Trout, Northern Pike & Paddlefish
Rainbow trout are named for the pinkish band along their sides. Black spots cover the silvery flanks and the tail. The rainbow trout is not native in most rivers, streams and smaller impoundments in the central states, although they are stocked to provide a winter fishery. There are several places where trout do survive the summer. However, these populations are maintained through winter stocking, and generally most of the stocked fish are caught during the trout season. Trout are obtained from private, state and federal hatcheries.
Brown trout, sometimes called german brown trout have light brownish or yellowish flanks with black and orange spots, usually with lighter halos. The tail may have a few scattered spots near the top or none at all.
One of our most interesting fish, the paddlefish is a prehistoric remnant that is native to the larger rivers of the central states including the Missouri, Marais des Cygnes, Osage, Kansas, Neosho and Arkansas. Generally these fish only appear in the spring when they move upstream to spawn. They feed on plankton, and the only way to catch them is snagging.

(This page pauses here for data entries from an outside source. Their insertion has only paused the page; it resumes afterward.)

DFT results

crystal  space group  theory  volume per atom [Å^3/atom]  experimental value
TaVIr2Ge2  P-4m2, No. 115  r2SCAN meta-GGA  17.1  -
K2In2BiSb  C2/m, No. 12  r2SCAN+rVV10  33.5  -
Cu2InSbS4  Cm  r2SCAN+rVV10  21.0  -
Zn8(NH2)8ClF7  P1, No. 1  r2SCAN meta-GGA  12.6  -
Cu2CdWO6  Pbca, No. 61  r2SCAN+U  12.8  -
Ca2Ta2O7  Imma, No. 74  HSE06 hybrid DFT  13.0  Ca2Ta2O7 (Fd-3m): volume 12.67 Å³/atom (diffraction)
Ti3SnO  Cmcm, No. 63  r2SCAN meta-GGA  14.8  -
NiHfO3  R-3, No. 148  r2SCAN+U  11.3  -
Ba3ThTl2Sn6  P-3m1, No. 164  vdW-DF-cx  32.7  -
GeV3O9  Cc, No. 9  r2SCAN+U  14.6  -
RbIrNbO6  P2, No. 3  r2SCAN meta-GGA  15.3  -
Ra2N  R-3m  optB86b-vdW  37.0  -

DFT results

formula; symmetry; method; remark; electron effective mass [electron masses]
NaScCdCl₆; #143; GGA-PBEsol; -; 1.88
ZnAsS₃; #12; rVV10; -; 0.20
BeZn₂CdTe₄; #111; MGGAC; -; 0.29
PtSe₂Cl₆; #2; HSE06+D3(BJ); -; 0.66
ZrHf₂S₂Se₄; #12; HSE06 hybrid DFT; doubtful; 0.51
Zn2SeTe; I-42d; GGA-PBEsol; -; 0.09
Be₂CdZnTe₄; #156; HISS+SOC; -; 0.37
Cu₂CaGeTe₄; #121; HSE06 hybrid DFT; -; 0.49
KHIBr; P63mc; r2SCAN+D3(BJ); -; 0.43
CsAgC2; P4/mmm; rev-vdW-DF2; -; 0.52
ordered Sn₀.₅Si₀.₅O₂; #30; r2SCAN meta-GGA; -; 0.30
RbKAs₂F₈; #5; DFT-LDA; -; 1.79
NaNbOCl₄; #5; rVV10; -; 1.34
In₂BaCl₂Br₂; #12; SCAN+rVV10; -; 0.54
Hg2AgAlS4; I-42m; DFT-LDA; -; 0.08
Li6As2O6SeS; R3; r2SCAN meta-GGA; -; 1.12
Zr₂N₂O; #139; GGA-PBEsol; doubtful; 0.32
Mg₂Cd₃Se₃Te₂; #160; PBEsol+D3(BJ); -; 0.09
Ca₂PI; #160; GGA-PBEsol; -; 0.59
LaInCu₂O₄; #164; LDA+U; -; 0.45
NaAgO₂; #15; AM05; doubtful; 1.42
Cu₂ZnAl₂Se₅; #8; AM05; -; 0.12
Pb₃Hg₂Se₅; #160; HLE17; -; 0.22
ordered SrSe₀.₇₅Te₀.₂₅; #139; GGA-PBEsol; doubtful; 0.36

KAlSi in P-6m2
functional: GAM
remark: without LO-TO splitting
highest zone-center phonon: 446 cm⁻¹

nickel aluminum arsenide (NiAlAs) in F-43m
functional: HISS
remark: without LO-TO splitting
highest zone-center phonon: 280 cm⁻¹

SrCaPdGa in Amm2
functional: PET-OMat-S (machine-learned potential)
remark: without LO-TO splitting
highest zone-center phonon: 183 cm⁻¹

SbO2At in Cmcm, -2% biaxial strain in the (001) plane
functional: r2SCAN+D3(BJ)
remark: without LO-TO splitting
highest zone-center phonon: 786 cm⁻¹

ordered Cs0.75Rb0.25I in Cmmm
functional: PET-OMat-S (machine-learned potential)
remark: without LO-TO splitting
highest zone-center phonon: 65 cm⁻¹

BaAu3Si in R3m
functional: hybrid DFT (HSE06)
remark: without LO-TO splitting
highest zone-center phonon: 302 cm⁻¹

L12 TiPd3, +3% axial strain along [111] at fixed cross-section
functional: hybrid DFT (HSE06)
remark: without LO-TO splitting
highest zone-center phonon: 219 cm⁻¹

intermetallic NbRh2 in Cmcm
functional: DFT (r2SCAN)
remark: without LO-TO splitting
highest zone-center phonon: 219 cm⁻¹

brownmillerite Ba2In2O5, uniaxial [100] strain of -1.2%
functional: DFT-PBEsol
remark: without LO-TO splitting
highest zone-center phonon: 620 cm⁻¹

nickel boride (Ni2B) in I4/mcm, uniaxial [001] strain of -1.2%
functional: hybrid DFT (HSE06)
remark: without LO-TO splitting
highest zone-center phonon: 461 cm⁻¹

ordered ZnS0.8Te0.2 in P3m1, uniaxial [1-100] strain of -1%
functional: PET-OMAD-S (machine-learned potential)
remark: without LO-TO splitting
highest zone-center phonon: 341 cm⁻¹

Ti2N2S in I4/mmm, in the unit cell of Hf2N2S
functional: SG4
remark: without LO-TO splitting
highest zone-center phonon: 503 cm⁻¹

The northern pike have greenish sides with rows of cream colored, bean shaped spots. The tips of the tail are usually rounded. It was stocked more widely in the late 1960s as a means of controlling panfish. The northern pike prefers clear, weedy water and the eggs must be laid on flooded plant material. Recently, several smaller lakes have received northern pike stockings. It is hoped that the toothy predators can help control panfish numbers as well as provide anglers with an exciting opportunity. Pike are also called jacks, pickeral or snakes.